Louisiana’s offshore oil and gas industry began in 1947 when the first well was drilled out of sight of land. Today over 4,500 offshore oil and gas platforms are in the Gulf. These structures make great fishing and diving destinations. CC has made hundreds of rig dives and he says you cannot believe how clear the deep Gulf waters can get. On the other hand , sometimes he cannot see his hand in front of his face! He describes sinking and having the feeling that he is in a cathedral with the massive barnacle and coral coated platform surrounding him. Depending on tides and currents, water colors range from eerie green to crystal blue to mucky brown.

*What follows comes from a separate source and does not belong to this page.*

Computed values

Ag(100)/KHgF3(100) | r²SCAN+rVV10 with HSE06 band edges (remark: this method failed a lab check: a barrier's change between two metals on one substrate) | electron barrier: 0.899 eV | hole barrier: 1.27 eV
Fe3Si/SiGe(100) interface | r²SCAN with HSE06 band edges | electron barrier: 0.902 eV | hole barrier: 0.132 eV
P63/mmc Mg(10-10) on R-3c GaF3(01-12) | r²SCAN+rVV10 with HSE06 band edges (remark: this method failed a lab check: a barrier's change between two metals on one substrate) | electron barrier: 0.198 eV | hole barrier: 7.56 eV
ThN(111)/Ga2S3(010) | r²SCAN+rVV10 with HSE06 band edges (remark: this method failed a lab check: a barrier's change between two metals on one substrate) | electron barrier: 1.56 eV | hole barrier: 1.41 eV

CC has an underwater camera and I love to look at his Louisiana rig diving slides. In one story he tells of drifting down and encountering six barracuda who check him out. Sinking to twenty feet he is caught in a passing crowd of five hundred, pancake flat, silvery, lookdown fish!
Drifting deeper CC says he finds himself surrounded by huge amberjack fish who circle him like a wagon train! He says the biggest one was a fifty-pounder and I believe him because he took a picture!
Spiny lobsters, queen angelfish, spotfin butterfly fish, chromis, squirrelfish and even a purple and gold damsel fish (the LSU fish) swim around in the pilings where CC almost forgets he is under an oil rig.
His favorite is the tiny freckled blenny that is one inch long and lives in a dead barnacle! The biggest fish he saw on this dive were three monster jewfish, or “big groupers.” They reminded CC of Volkswagens! As CC tells it, “ A couple of two-hundred pounders were next to a big grouper longer than I am and weighing at least six-hundred pounds. It could have swallowed me but I took my chances and swam up to pet him. This one did not like my company and turned to swim away. The force from his tail’s swish pushed me back four feet and knocked my mask up on my forehead!” By the way, CC says all big jewfish and groupers are males; the females turn into males when they reach a certain size!!!! Just imagine that!
CC has many tales to tell of sharks, sea turtles, manta rays, tarpons, and other spectacular sea creatures that travel our Louisiana Gulf waters. I love listening to CC’s underwater adventures, but you will not catch me below an oil rig any time soon! That’s all for now.
Your teller of “tails”…………Annie the M.U.T.T. of the marsh.